→ **What you should do**
Using the article about Jimmy Carter's peace mission, answer these questions in full sentences.
1. Which two groups did Carter's weekend mission seek to reconcile?
2. In which city did Carter speak to reporters on Saturday?
3. What did Carter cite when he called off his visit to the Gaza Strip?

→ **Source extract**
>>>
Carter says Hamas serious about peace while Netanyahu is not

In Ramallah, former US President Carter also pushed for peace among the Palestinians and called for elections. 

By: AP and World Israel News Staff

Former US President Jimmy Carter concluded a weekend mission to seek reconciliation between the Hamas terror organization and Palestinian Authority (PA) head Mahmoud Abbas’ Fatah faction, which have been fighting a low-level battle for the past several months.

Israel and the US, among others, consider Hamas to be a terrorist organization.

Speaking to reporters in Jerusalem on Saturday, Carter said that eight months after Operation Protective Edge, the situation in Gaza remains “intolerable” and that he was still determined to work for a Palestinian state in Judea and Samaria and Gaza.

Carter said he believes Hamas politburo chief Khaled Mashaal is “in favor of the peace process,” while Prime Minister Netanyahu is not “in favor of a two-state solution.”

The former US president, who met earlier in the day with PA chair Mahmoud Abbas in Ramallah and laid a wreath on the grave of arch-terrorist and former PA head Yasser Arafat, was slated to visit the Hamas-ruled Gaza Strip as well but called it off, citing unspecified security concerns.
<<<
→ **Supplied records**
>>>
Si 12.255 -11.791 0.94
Si 3.557 -9.656 0.947
Si 10.492 -9.746 0.892
Ti 12.234 -7.71 0.861
Ti 1.837 -7.573 0.913
Si 14.029 -5.736 0.851
Si 1.742 -3.335 0.863
Si 8.725 -3.254 0.912
Si 12.289 -3.156 0.905
Si 8.763 -15.772 0.967
Si 12.335 -15.755 0.964
Si 5.348 -11.822 0.979
Si 6.997 -9.677 0.952
Si 14.038 -9.585 0.959
Si 0.077 -9.475 0.976
Si 7.129 -5.599 0.99
Si 10.363 -5.571 1.005
Si 0.192 -5.511 1.014
Si -1.543 -13.542 2.621
Si 3.469 -3.257 2.62
Si 7.02 -3.233 2.634
Si 7.054 -15.772 2.734
Si 8.66 -13.489 2.678
Si 1.875 -13.435 2.747
Ti 0.123 -11.401 2.739
Si -1.621 -9.453 2.747
Si 12.212 -9.482 2.736
Si 1.845 -9.38 2.744
Si 10.51 -7.319 2.739
Ti 5.254 -5.158 2.665
Ti 12.315 -5.174 2.656
Si 10.48 -3.362 2.662
Si 13.999 -3.064 2.662
Si 5.274 -1.026 2.65
Si 10.561 -15.768 2.765
Si 5.304 -13.533 2.76
Ti 3.546 -11.371 2.832
Ti 10.522 -11.436 2.83
Si 8.782 -9.411 2.765
Si 5.293 -9.323 2.799
Si 3.55 -7.18 2.765
Si 7.019 -7.232 2.778
Si 0.254 -7.072 2.833
Si 12.129 -13.583 2.904
Ti 7.028 -11.378 2.894
Si 10.378 -5.607 4.344
Si 3.2 -5.415 4.413
Si 8.758 -3.441 4.409
Si 12.261 -3.197 4.422
Ti 10.484 -1.345 4.377
Si 7.066 -9.274 4.533
Si 10.512 -9.279 4.549
Si 5.243 -3.413 4.52
Ti 7.007 -1.385 4.482
Ti 7.035 -14.012 4.614
Si 8.801 -12.065 4.583
Si 5.234 -11.962 4.564
Si 1.756 -11.947 4.638
Si 3.575 -9.135 4.59
Si 6.886 -5.575 4.562
Si 5.157 -13.563 6.246
Si 6.997 -7.333 6.212
Si 10.505 -7.259 6.162
Si 6.992 -3.384 6.226
Si 10.489 -3.265 6.181
Si 8.775 -0.883 6.188
Si 9.06 -13.665 6.311
Ti 10.53 -11.418 6.254
Ti 3.573 -11.315 6.346
Ti 7.007 -11.308 6.276
Si 8.796 -9.414 6.33
Ti 8.783 -5.247 6.279
Si 5.307 -9.217 6.371
Si 8.816 -11.975 8.031
Si 5.314 -11.948 8.059
Si 7.06 -9.449 8.136
Ti 8.836 -7.573 8.12
Ti 7.058 -11.438 9.866

A periodic cell (132 Si and 42 Ti atoms), relaxed in PBEsol with the lattice free:
174
Lattice="10.4696 -0.0777 7.1081 -3.4331 -12.6915 3.6174 8.7559 -6.3346 -10.6353" pbc="T T T"
Ti 8.837 -7.591 -9.819
Ti 7.055 -11.406 -7.947
Si 8.822 -9.466 -7.934
Si 7.08 -7.287 -7.935
Si 10.571 -7.162 -7.926
Si 10.624 -5.491 -6.277
Si 9.108 -11.612 -6.214
Si 6.972 -9.197 -6.193
Si 10.534 -9.07 -6.206
Si 7.026 -5.623 -6.238
Si 7.218 -18.242 -6.096
Si 5.338 -15.72 -6.118
Ti 7.162 -13.828 -6.09
Si 5.321 -11.825 -6.057
Si 11.599 -13.475 -4.618
Si 10.472 -7.262 -4.557
Si 5.166 -13.546 -4.466
Si 12.224 -9.92 -4.464
Si 8.725 -9.803 -4.471
Si 7.028 -7.257 -4.475
Si 13.845 -7.238 -4.542
Ti 5.258 -5.104 -4.483
Ti 5.337 -17.777 -4.387
Si 7.136 -15.925 -4.378
Si 3.628 -15.727 -4.377
Si 9.01 -13.244 -4.42
Si 5.221 -9.887 -4.4
Si 3.508 -7.243 -4.411
Ti 8.758 -5.174 -4.424
Ti 12.214 -5.129 -4.392
Si 10.516 -15.888 -4.32
Si 10.448 -18.272 -2.663
Ti 7.091 -13.899 -2.674
Si 7.014 -9.919 -2.676
Si 10.504 -9.757 -2.702
Si 13.993 -9.772 -2.694
Si 3.406 -9.473 -2.675
Ti 12.235 -7.759 -2.662
Ti 15.729 -7.708 -2.724
Si 10.486 -5.706 -2.677
Si 5.233 -3.181 -2.681
Si 5.352 -15.876 -2.596
Si 8.794 -15.949 -2.587
Si 1.81 -15.741 -2.588
Si 15.665 -11.991 -2.646
Si 2.031 -11.819 -2.555
Si 11.967 -11.832 -2.557
Si 4.737 -11.656 -2.63
Si 17.522 -9.631 -2.635
Ti 5.318 -7.763 -2.637
Ti 8.745 -7.788 -2.605
Si 13.989 -5.705 -2.64
Si 17.492 -5.705 -2.637
Si 3.622 -5.613 -2.632
Si 6.872 -5.48 -2.59
Si 12.328 -15.698 -2.507
Ti 3.632 -13.907 -2.508
Ti 10.441 -13.927 -2.414
Si 8.951 -11.784 -2.443
Si 3.445 -7.272 -1
Ti 1.756 -5.147 -0.969
Si 5.276 -9.875 -0.869
Si 12.206 -9.737 -0.878
Si 10.497 -7.164 -0.86
Si 6.981 -7.108 -0.89
Ti 8.763 -5.081 -0.919
Ti 12.225 -5.097 -0.875
Ti 15.748 -5.105 -0.893
Si 3.543 -3.235 -0.941
Si 6.971 -3.171 -0.897
Ti 12.323 -17.781 -0.81
Si 3.602 -15.88 -0.834
Si 10.534 -15.902 -0.758
Si 7.052 -15.783 -0.808
Si 14.076 -15.697 -0.768
Si 15.599 -13.571 -0.786
Si 1.61 -13.533 -0.815
Si 12.495 -13.535 -0.81
Ti 14.074 -11.49 -0.83
Si 8.724 -9.826 -0.848
Si 1.868 -9.579 -0.82
Si 15.744 -9.504 -0.845
Si 14.114 -7.387 -0.836
Si 8.559 -13.519 -0.66
Si 5.49 -13.444 -0.744
Ti 5.247 -7.674 0.829
Si 3.591 -5.539 0.796
Si 5.287 -3.266 0.846
Ti 3.509 -1.342 0.844
Si 5.369 -15.79 0.932
Ti 3.577 -13.944 0.913
Ti 10.547 -13.909 0.948
Si 1.925 -11.846 0.871
Si 8.69 -11.811 0.949
Si 10.481 -9.763 0.884
Si 3.567 -9.681 0.933
Si 6.999 -9.697 0.945
Ti 8.738 -7.715 0.85
Ti 12.221 -7.726 0.861
Ti 1.847 -7.598 0.883
Si 14.021 -5.755 0.853
Si 1.751 -3.329 0.891
Si 8.711 -3.271 0.92
Si 12.278 -3.169 0.909
Si 8.766 -15.795 0.97
Si 12.335 -15.783 0.962
Si 5.351 -11.836 0.977
Si 12.255 -11.815 0.952
Si 14.012 -9.615 0.956
Si 0.078 -9.489 0.959
Si 7.094 -5.61 0.99
Si 10.35 -5.584 1.009
Si 0.211 -5.536 1.009
Si -1.532 -13.557 2.612
Si 7.005 -3.261 2.643
Si 5.257 -1.046 2.649
Si 7.054 -15.789 2.737
Si 5.313 -13.55 2.748
Si 1.873 -13.452 2.737
Si 8.66 -13.507 2.677
Ti 0.128 -11.405 2.724
Si -1.619 -9.458 2.735
Si 12.201 -9.492 2.735
Si 1.854 -9.393 2.722
Si 10.497 -7.334 2.742
Ti 5.209 -5.167 2.677
Ti 12.307 -5.189 2.657
Si 10.471 -3.377 2.664
Si 3.436 -3.249 2.704
Si 13.989 -3.073 2.663
Si 10.564 -15.787 2.767
Ti 10.515 -11.453 2.828
Ti 3.546 -11.388 2.827
Si 8.779 -9.425 2.762
Si 5.297 -9.346 2.79
Si 3.546 -7.212 2.759
Si 6.994 -7.235 2.792
Si 0.256 -7.144 2.798
Si 12.134 -13.595 2.901
Ti 7.028 -11.396 2.89
Si 10.368 -5.616 4.342
Si 2.865 -5.443 4.332
Si 8.757 -3.46 4.412
Si 12.25 -3.214 4.425
Ti 10.475 -1.359 4.377
Si 0.157 -9.485 4.531
Si 7.065 -9.281 4.526
Si 10.509 -9.303 4.544
Si 5.249 -3.395 4.54
Ti 6.998 -1.405 4.485
Ti 7.031 -14.032 4.615
Si 8.795 -12.083 4.579
Si 1.755 -11.968 4.63
Si 5.23 -11.989 4.557
Si 3.577 -9.16 4.574
Si 6.824 -5.576 4.593
Si 5.149 -13.59 6.242
Ti 10.524 -11.44 6.243
Si 6.961 -7.336 6.224
Si 10.492 -7.275 6.152
Si 7.012 -3.394 6.238
Si 10.49 -3.275 6.193
Si 8.768 -0.893 6.189
Si 9.057 -13.687 6.305
Ti 3.573 -11.337 6.335
Ti 7 -11.326 6.268
Si 8.788 -9.432 6.322
Ti 8.78 -5.262 6.284
Si 5.304 -9.237 6.359
Si 8.809 -11.994 8.021
Si 5.31 -11.971 8.051
Si 7.052 -9.462 8.124
Ti 8.818 -7.585 8.108
Ti 7.051 -11.445 9.856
<<<
→ **Solution to this problem**
1. The mission sought reconciliation between Hamas and Mahmoud Abbas' Fatah faction.
2. Carter spoke to reporters in Jerusalem on Saturday.
3. He cited unspecified security concerns.